MaRginalia: Enabling In-person Lecture Capturing and Note-taking Through Mixed Reality

TL;DR

MaRginalia presents a novel MR- and tablet-based note-taking system for in-person lectures that enables dual-channel capture: handwritten notes on a tablet and MR-based captures of lecture slides and transcripts. By leveraging a Gaze+Pen interaction model and spatial panels, the system promotes engagement with the lecture while facilitating rapid capture and organization of content, including a navigable lecture history. An exploratory user study (n=12) reports good usability (SUS ≈ 77) and positive feedback on the Slides and Transcripts Panels, with participants noting flexible workflows and time savings, though some found indirect Gaze+Pen input unfamiliar.
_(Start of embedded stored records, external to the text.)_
First-principles data

Within DFT-PBEsol, a neutral missing Ti atom (v_Ti) in Ti2TaMo6 (C2/m) (27-atom supercell, referenced to the pure elements) is found to have a formation energy E_f of 3.3 eV. Within DFT (LDA), the neutral O self-interstitial (O_i) in CdFe2O4 (I41/amd) (28-atom supercell, referenced to the pure elements) (remark: doubtful: it includes the strain energy of another functional's geometry) is found to have a formation energy E_f of 0.7 eV. Within DFT-r2SCAN, the neutral Li interstitial (Li_i) in tetragonal PdO (oxygen-rich, 32 atoms/cell) is found to have a formation energy E_f of -0.7 eV. A neutral La interstitial in La3Ag3In (P-1) (28-atom cell, from the pure elements) was studied in DFT-r2SCAN, where its formation energy E_f equals 0.6 eV. Within DFT-HSE06, the neutral Ga self-interstitial (Ga_i) in LaIr2GaGe (P4/nmm) (30-atom supercell, referenced to the pure elements) (remark: doubtful: it includes the strain energy of another functional's geometry) is found to have a formation energy E_f of 2.6 eV. Within DFT-r2SCAN, a neutral Al vacancy in AlNbO4 (F-43m) (24-atom cell, from the pure elements) is found to have a formation energy E_f of 15.7 eV. A neutral missing Ba atom (v_Ba) in BaCu2P2 (P4/nmm) (30-atom supercell, referenced to the pure elements) was studied in DFT-PBEsol, where its formation energy E_f equals 4.0 eV. A neutral Cu-on-In antisite defect (Cu_In) in ScCu9In2 (C2/m) (36-atom supercell, referenced to the pure elements) was studied in DFT-r2SCAN, where its formation energy E_f equals 0.6 eV. Within rVV10, a neutral missing Se atom (v_Se) in As3Se2 (R-3m) (arsenic-rich, 35 atoms/cell) is found to have a formation energy E_f of -0.1 eV. Within DFT-r2SCAN, a neutral missing Ag atom (v_Ag) (site 3 of 3) in Sr2Ag4ZnSn3 (P-4m2) (30-atom supercell, referenced to the pure elements) is found to have a formation energy E_f of 0.4 eV. Within DFT (LDA), a neutral missing Al atom (v_Al) (site 2 of 4) in ordered Ga0.5Al0.5Se0.875S0.125 (P3m1) (48-atom supercell, referenced to the pure elements) (remark: doubtful: it includes the strain energy of another functional's geometry) is found to have a formation energy E_f of 2.6 eV. A neutral Li-on-Mn antisite in LiMnSb (P4/nmm) (24-atom cell, from the pure elements) was studied in PET-OMat-S (machine-learned potential), where its formation energy E_f equals -1.5 eV. Within DFT-PBEsol, a neutral missing Ga atom (v_Ga) (site 2 of 3) in Ca5Ga3 (Fmmm) (gallium-rich, 32 atoms/cell) is found to have a formation energy E_f of 1.2 eV. Within DFT-PBEsol, a neutral In-on-Te antisite in AgIn3Sb2Te2 (P-4m2) (32-atom cell, from the pure elements) is found to have a formation energy E_f of 1.7 eV. Within DFT (LDA), a neutral Ge-on-Sn antisite defect (Ge_Sn) (site 2 of 2) in ordered Sn0.2Ge0.4Si0.4 (Imm2) (30-atom supercell, referenced to the pure elements) (remark: doubtful: it includes the strain energy of another functional's geometry) is found to have a formation energy E_f of -0.1 eV. Within PET-OMAD-S (machine-learned potential), a neutral missing Mg atom (v_Mg) (14-fold site) in Mg4Ag3Ge (R-3m) (32-atom supercell, referenced to the pure elements) is found to have a formation energy E_f of 1.1 eV. Within DFT-PBEsol, a neutral Ag vacancy in AgGeAsO5 (C2/c) (32-atom cell, from the pure elements) is found to have a formation energy E_f of 0.4 eV. A neutral Bi interstitial in InBiSe2 (R3m) (28-atom cell, from the pure elements) was studied in LAK (remark: doubtful: it includes the strain energy of another functional's geometry), where its formation energy E_f equals 2.2 eV. Within DFT-HSE06, a neutral Sr-on-La antisite defect (Sr_La) in SrLaGe4 (I-4m2) (30-atom supercell, referenced to the pure elements) (remark: doubtful: it includes the strain energy of another functional's geometry) is found to have a formation energy E_f of 0.8 eV. Within DFT-r2SCAN, a neutral missing S atom (v_S) in CsCu3S2 (P-3m1) (36-atom supercell, referenced to the pure elements) is found to have a formation energy E_f of 3.3 eV. A neutral Sc-on-Ga antisite defect (Sc_Ga) (site 2 of 3) in Sc4PdGa3 (Pmm2) (32-atom supercell, referenced to the pure elements) was studied in MACE-MPA-0 (machine-learned potential), where its formation energy E_f equals 1.5 eV. Within DFT-PBEsol, a neutral Cu-on-La antisite in LaCu2GeSi (I4mm) (25-atom cell, from the pure elements) is found to have a formation energy E_f of 4.9 eV. Within DFT-HSE06, a neutral Cu-on-Ir antisite defect (Cu_Ir) in IrCuO4 (I41md) (24-atom supercell, referenced to the pure elements) (remark: doubtful: it includes the strain energy of another functional's geometry) is found to have a formation energy E_f of 4.4 eV. A neutral missing Cr atom (v_Cr) in NaCaCrH6 (F-43m) (36-atom supercell, referenced to the pure elements) was studied in DFT-HSE06 (remark: doubtful: it includes the strain energy of another functional's geometry), where its formation energy E_f equals 3.5 eV. A neutral Y-on-Ba antisite defect (Y_Ba) in Ba2YHfO6 (Fm-3m) (40-atom supercell, referenced to the pure elements) was studied in r2SCAN+rVV10, where its formation energy E_f equals -1.1 eV. Within DFT-r2SCAN, a neutral missing Se atom (v_Se) (site 5 of 5) in Cd3Zn3Se5Te (Cm) (36-atom supercell, referenced to the pure elements) is found to have a formation energy E_f of 2.7 eV. A neutral missing Ga atom (v_Ga) (9-fold site) in Hf3Co2Ga4 (P3) (27-atom supercell, referenced to the pure elements) was studied in r2SCAN+SOC (remark: doubtful: it includes the strain energy of another functional's geometry), where its formation energy E_f equals 1.7 eV. Within MACE-MPA-0 (machine-learned potential), a neutral missing Cu atom (v_Cu) in BaMgCuAs2 (I-4m2) (25-atom supercell, referenced to the pure elements) is found to have a formation energy E_f of 1.0 eV. The neutral H self-interstitial (H_i) in Ca2NH (Fd-3m) (32-atom supercell, referenced to the pure elements) was studied in SevenNet-0+D3(BJ) (machine-learned potential), where its formation energy E_f equals -0.1 eV. Within SevenNet-0+D3(BJ) (machine-learned potential), a neutral Se vacancy in In2Ga2S3Se (R3m) (32-atom cell, from the pure elements) (remark: doubtful) is found to have a formation energy E_f of 2.3 eV. Within DFT-HSE06, a neutral missing As atom (v_As) (9-fold site) in Zr2TiPdNi3As4 (P1) (33-atom supercell, referenced to the pure elements) (remark: doubtful: it includes the strain energy of another functional's geometry) is found to have a formation energy E_f of 3.8 eV. Within DFT-HSE06, a neutral missing Al atom (v_Al) (next to 8 Al and 4 Ta) in Ta4Al5 (I4/mmm) (tantalum-rich, 27 atoms/cell) (remark: doubtful: it includes the strain energy of another functional's geometry) is found to have a formation energy E_f of 1.4 eV.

DFT results

Within GGA-PBEsol, Cd4SnSTe2Se2 (C2/m) (on the lattice of Pb4SnSTe2Se2) (remark: doubtful: the gap is so narrow that the bands may be crossed or inverted) is found to have a computed minimum direct band gap of 0.838 eV. YGaN2 (P-3m1) was studied in TASK, where its computed minimum direct band gap equals 1.524 eV. C2H6N4Se2 (P2_1/c) (+1% biaxial strain in the (001) plane) was studied in rVV10, where its computed minimum direct band gap equals 1.110 eV. Within DD-RSH-CAM, C6H16Cu2N2O12 (P-1) (at 1.5 GPa) is found to have a computed minimum direct band gap of 1.392 eV. Within DFT-LDA, C4H5BrClN3 (P-1) is found to have a computed minimum direct band gap of 2.291 eV. ordered GaTe0.5Se0.5 (P-3m1) (at 2 GPa) was studied in GW (G0W0 from r2SCAN), where its computed minimum direct band gap equals 1.246 eV. Experimentally, GaTe0.5Se0.5 (alloy, monoclinic, C2/m) has a band gap of 1.8 eV (nanostructure, photoluminescence). COS (R3m) (at 0.5 GPa) was studied in HSE06+D3, where its computed minimum direct band gap equals 6.252 eV. Si6H16O4P2 (P-1) was studied in HSE06+D3(BJ), where its computed minimum direct band gap equals 4.706 eV and its directionally averaged hole effective mass (harmonic mean) equals 1.757 m0. Within HSE06+D3(BJ), Te2SbAsCl2 (Cm) (on the lattice of Te2BiAsCl2) is found to have a computed minimum direct band gap of 1.240 eV. Within HSE06 hybrid DFT, MgCd6S7 (R3m) (+1.5% biaxial strain in the (0001) plane, other dimensions held) is found to have a computed minimum direct band gap of 2.291 eV, a strain-induced change in total energy of 3.804 meV per atom and a direction-averaged in-plane stress σip (positive for tension) of 1.903 GPa. Within DFT-LDA, C14H4Br10 (P-1) (at 1 GPa) is found to have a computed minimum direct band gap of 2.491 eV. GeS (Imma) (at 6 GPa) was studied in HSE06+D3(BJ), where its computed minimum direct band gap equals 1.013 eV. Experimentally, GeS (Pnma) at ambient pressure has a smallest direct gap of 1.59 eV (single crystal, 295 K, photoreflectance). Within DD-r2SCANH, Ag3CuS2 (I41/a) (+0.8% biaxial strain in the (001) plane) is found to have a computed minimum direct band gap of 2.006 eV and a median optical transition energy E_med of 4.895 eV. As measured, unstrained Ag3CuS2 (tetragonal, I41/amd) has a band gap of 1.05 eV (298 K, direct, approximate value). Within HSEsol, Sr5BiPO2 (Cm) is found to have a computed minimum direct band gap of 1.642 eV and a median optical transition energy E_med of 4.110 eV. Within GW (G0W0 from r2SCAN), C18H10S4 (P-1) is found to have a computed minimum direct band gap of 2.334 eV. Within HSE06 hybrid DFT, monoclinic Ba2BiTaO6 is found to have a computed minimum direct band gap of 3.598 eV and a median optical transition energy E_med of 8.569 eV. Experiment gives Ba2BiTaO6 (R-3) a band gap of 3.2 eV (film, 40 nm, optical absorption). Ca2ZrTiN4 (P4mm) was studied in LMBJ, where its computed minimum direct band gap equals 1.776 eV. AlIn3Br12 (C2) (+0.8% biaxial strain in the (100) plane) was studied in HSE06+D3, where its computed minimum direct band gap equals 3.981 eV, its strain-induced change in total energy equals 0.540 meV per atom and its direction-averaged in-plane stress σip (positive for tension) equals 0.416 GPa. Within DSH, Hf3PtS7Se (P3m1) is found to have a computed minimum direct band gap of 2.130 eV. Y5AgSe8 (I-4) was studied in MS2, where its computed minimum direct band gap equals 2.066 eV. Within HISS, TlSe-type In0.5Ga0.5Se (+0.8% uniaxial strain along [110]) is found to have a computed minimum direct band gap of 0.443 eV, a strain-induced change in total energy of 0.178 meV per atom and a uniaxial normal stress (compression negative) of 0.278 GPa. TiSn3SSe7 (P3m1) (-0.75% biaxial strain in the (0001) plane) was studied in PBEsol0, where its computed minimum direct band gap equals 1.508 eV. Within r2SCAN meta-GGA, Mg2CdS2Te (Cmc2_1) (on the lattice of Mg2ZnS2Te) is found to have a computed minimum direct band gap of 2.953 eV. ScGaO3 (P63/mmc) was studied in DFT-LDA, where its computed minimum direct band gap equals 2.262 eV. Within r2SCAN+D3(BJ)-ATM, RbNbO3 (R3m) is found to have a computed minimum direct band gap of 3.797 eV. Within DD-r2SCANH, ScAl2GaN4 (Cmmm) is found to have a computed minimum direct band gap of 3.829 eV. Mg2SnO3 (P2/m) was studied in HSE06 hybrid DFT, where its computed minimum direct band gap equals 0.453 eV and its median optical transition energy E_med equals 3.347 eV. Within vdW-DF3-opt2, C8H6BrN3O2 (P-1) (at 4 GPa) is found to have a computed minimum direct band gap of 2.703 eV. Cs4Au2AsP (Amm2) (-2.4% uniaxial strain along [100]) was studied in M06, where its computed minimum direct band gap equals 2.111 eV. Within r2SCAN+D3(BJ), SiSe2 (P-3m1) is found to have a computed minimum direct band gap of 1.474 eV. Cs2ScI5 (P4/mmm) (-1.5% uniaxial strain along [001]) was studied in HSE06 hybrid DFT, where its computed minimum direct band gap equals 3.154 eV, its strain-induced change in total energy equals 1.085 meV per atom and its uniaxial normal stress (compression negative) equals -0.450 GPa. InGa4AlN6 (P3) (-1% uniaxial strain along [0001]) was studied in r2SCAN meta-GGA, where its computed minimum direct band gap equals 2.221 eV.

Simulation summary

formula  space group  functional  avg. NN distance at the Mg site (4 neighbors) [Å]
Mg4TeSeS2  Cm  DFT-r2SCAN  2.570
monoclinic MgSn₅O₆  Cm  DFT-PBE  2.007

The work demonstrates MR's potential to augment note-taking in education and outlines directions for larger-scale deployments, dynamic content capture, and multi-speaker contexts.

Abstract

Students often take digital notes during live lectures, but current methods can be slow when capturing information from lecture slides or the instructor's speech, and require them to focus on their devices, leading to distractions and missing important details. This paper explores supporting live lecture note-taking with mixed reality (MR) to quickly capture lecture information and take notes while staying engaged with the lecture. A survey and interviews with university students revealed common note-taking behaviors and challenges to inform the design. We present MaRginalia to provide digital note-taking with a stylus tablet and MR headset. Students can take notes with an MR representation of the tablet, lecture slides, and audio transcript without looking down at their device. When preferred, students can also perform detailed interactions by looking at the physical tablet. We demonstrate the feasibility and usefulness of MaRginalia and MR-based note-taking in a user study with 12 students.

Figures (14)

• Figure 1: Survey results on digital note-taking with 45 university students. (a) The frequency of overall digital note-taking and specific digital note-taking methods. (b) Subjective ratings on statements on respondents' digital note-taking satisfaction, utility, and issues based on their existing digital note-taking methods.
• Figure 2: Tablet interface. A: User notes on the canvas. B-C: User captured snapshots of lecture slide (B) and transcript (C). D: Drawing tool palette, including pen, highlighter, and stroke eraser. E: Navigator buttons to scroll between captures.
• Figure 3: Note-taking on the tablet (A-B) and the spatial Notes Panel (C-E). A: Looking at the tablet enables direct handwriting. B: Looking forward, the tablet becomes an indirect input. C: View notes on the Notes Panel. D: Selecting the scroll button navigates between captures. E: Taking notes on the Notes Panel. Notes are synced between the Notes Panel and the tablet.
• Figure 4: Gaze+Pen creating strokes with spatial panels. A: The pen is idle when far from the tablet. The system continuously detects the user's gaze position. B: Bringing the pen closer to the tablet reveals the cursor. C: Moving the pen while hovering adjusts the cursor position. D: Touching the tablet with the pen engages in an interaction. In this case, begin drawing. E: Moving the pen while touching the tablet draws a stroke. F: Lifting the pen into a hover state completes a stroke and enables cursor position adjustment. G: Lifting the pen resets the system to an idle state and hides the cursor.
• Figure 5: Cursor icons. The cursor hides when idle and dynamically reflects drawing tools and button selection states during hover and pen-down.